One of my favorite takeaways from living abroad is how much you can learn about a nation and its people just by using its public transportation. Below is a list of observations about ATM passengers that I compiled throughout my 4 months of living Milan. Make of it what you will.
- Hardly anyone is holding a beverage. This is a stark contrast from the plethora of Starbucks cups you’ll find on an American subway any given morning.
- The cleanliness of subway stations and bus/tram stops is astounding compared to that of American transport hubs.
- A monthly pass that grants you access to all of the city’s subway, bus, and tram lines is only €35…let that sink in.
- A significantly fewer number of people wear headphones compared to commuters in the U.S.
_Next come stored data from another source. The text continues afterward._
Crystal record: Rh4PdPt3O8 (R-3m)

Rh4PdPt3O8 was modelled from RhPdO2 (R-3m) by replacing 75% of the Pd by Pt in an ordered pattern.

We optimised the atoms and lattice with plane-wave r2SCAN in VASP, keeping the symmetry. For comparison we relaxed it with PBEsol (VASP) and the machine-learned potential MACE-MPA-0.

Computing times, on virtual CPUs of a shared AMD EPYC server
Method | k-points | One run
r2SCAN (VASP) | 7×7×7 | not given
PBEsol (VASP) | 7×7×7 | not given
MACE-MPA-0 | n/a | under 1 s on 1 CPU
PBEsol+DMFT (w2dynamics) | 8×8×8 | 16 min on 16 CPUs
One run is the wall time to compute the 16-atom cell from scratch, at fixed geometry with those k-points, plus any analysis of its bands, orbitals and charges, which differs between methods. DMFT's k-points and times are for primitive cells, which can have fewer atoms, and one run covers its bands and all the iterations of its loop.

The density of states is a broadened average over interpolated bands, and can be 20% or more from the value at the Fermi level itself.

The crystal is trigonal (R-3m). Its primitive cell in extended XYZ format, in Å:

- Perhaps my favorite observation: Women don’t wear sneakers or flats for their commute and carry their heels to change into at work. They just wear the damn heels! AMEN!!!
- There seemed to be a lot more people traveling with suitcases (This observation could be thwarted because the subway line I regularly took made a stop at Milan’s largest train station).
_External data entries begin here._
NbMoIrAl (F-43m)

This crystal was modelled from NbMoRuAl (F-43m; itself made from NbRu2Al by substitution) by replacing Ru by Ir.

The geometry is from PBEsol (420 eV cutoff) under symmetry constraints. Values from the machine-learned potential PET-OMat-S follow a separate relaxation.

Computing times, on virtual CPUs of a shared Intel Xeon (Granite Rapids) server
Method | k-points | One run
PBEsol | 11×11×11 | 28 s on 1 CPU
r2SCAN | 11×11×11 | 21 s on 1 CPU
PET-OMat-S | n/a | under 1 s on 1 CPU
One run is the wall time to compute the 4-atom cell from scratch, at fixed geometry with those k-points, plus any analysis of its bands, orbitals and charges, which differs between methods.

The plasma energy is the unscreened one, from the bands' slopes on the Fermi surface, which was sampled on a fine grid of its own, and not on the k-mesh. It is not the plasmon's energy, which is shifted by transitions between bands. Among metals that have been measured, Drude fits to optical data mostly come within 10% of such values for simple and noble metals. They are up to about 40% lower for transition metals and their compounds, and lower still for strongly correlated ones. Spin-orbit coupling can matter with Ir: in tests on metals with 5d elements, it lowered the plasma energy by 5% typically and 17% at most. The resistivity is only the part that phonons cause in a perfect, ordered crystal, by the Boltzmann equation with harmonic phonons and no thermal expansion. In tests, half of 39 compounds measured 1.2 to 2 times PBEsol's, in part from their defects. A third measured more, carbides often several times as much, and a few somewhat less. Spin-orbit coupling is left out, and can matter with Ir: in tests with Ta, W, Re, Ir and Pt, leaving it out put the resistivity 4 to 36% low.

Method | Formation energy (eV/atom) | Volume per atom (Å³) | Resistivity from phonons at 300 K (mean over directions), in μΩ cm | Drude plasma energy (mean over directions), in eV
PBEsol | −0.382 | 15.13 | 29.1 | 4.24
PET-OMat-S | −0.373 | 15.67 | n/a | n/a

It has no band gap in PBEsol, and the states at the Fermi level are mainly Mo d and Ir d.

At 0 K, PBEsol finds no imaginary vibration in a supercell of 108 atoms.

data_NbMoIrAl
_symmetry_space_group_name_H-M 'F-43m'
_symmetry_Int_Tables_number 216
_cell_length_a 6.232
_cell_length_b 6.232
_cell_length_c 6.232
_cell_angle_alpha 90
_cell_angle_beta 90
_cell_angle_gamma 90
loop_
_atom_site_label
_atom_site_fract_x
_atom_site_fract_y
_atom_site_fract_z
Al1 0 0 0
Nb1 0 0 0.5
Mo1 0.25 0.25 0.75
Ir1 0.25 0.25 0.25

- Milan is a very multicultural city but I felt that the majority of passengers were Italian (or at least white), whereas American public transportation boasts a lot more diversity.
- People on the ATM are generally more talkative than American commuters. It’s more than acceptable to have a loud telephone conversation for minutes on end without worrying about disturbing your fellow passengers. What’s more, ATM commuters talk to each other much more than American subway riders do. La metro is a place of social gathering just as much as a public square or coffee shop is. It’s almost expected that you will make small talk with a friend or acquaintance should you bump into them, in comparison to the U.S. where a quick “Hi” or wave will suffice.
A note about my personal experience riding the ATM:
I was first and foremost blown away by the cleanliness and efficiency of the Milanese transportation network. Nothing in the U.S. even comes close! I also found myself drawing serious style inspiration from female passengers young and old; let it be known that Milan has haute-est commuters.
My usual subway routine involves me blasting music in my headphones loud enough to block out the chit-chat and other background noise that I’d be forced to deal with on the MBTA. However, when in Milan I didn’t wear headphones once. The reason for this was two-fold: first, I wanted to take advantage of the opportunity to listen in on people’s conversations for the sake of improving my own Italian language skills. Second, I wanted to remain as alert as possible should there be an emergency and I had to act fast. God forbid an unsafe situation was to arise, the dominant language of the country I was in was NOT English, so I felt that I had to be doubly prepared to handle whatever life threw at me…which brings me to my next point.
Thankfully, I never encountered an unsafe or even uncomfortable situation on the ATM in the entire time that I was living in Milan. Nevertheless, public transit is one of the places where I usually feel most foreign. For example, if someone asks me a simple question like “Does this train stop at Central Station?“, or “Is this seat free?” it takes me twice as long to respond to them as I normally would since I have to quickly translate in my head. I also never really mastered how much in-transit eye contact is appropriate.
I can’t write a post about my experience being a regular commuter on Milan’s subway without addressing the constant (and mostly irrational) fear I had of being caught up in a terror attack mid-transit. I’m never really been bothered by the underlying threat of terror except when abroad while on trains, trams, and busses, and particularly on the subway. Perhaps it’s because of the perception of having “no escape” on an underground subway car.
But to be honest, despite the many unfortunate scenarios that could arise, there’s something really empowering about navigating a foreign transit system without anyone else’s help.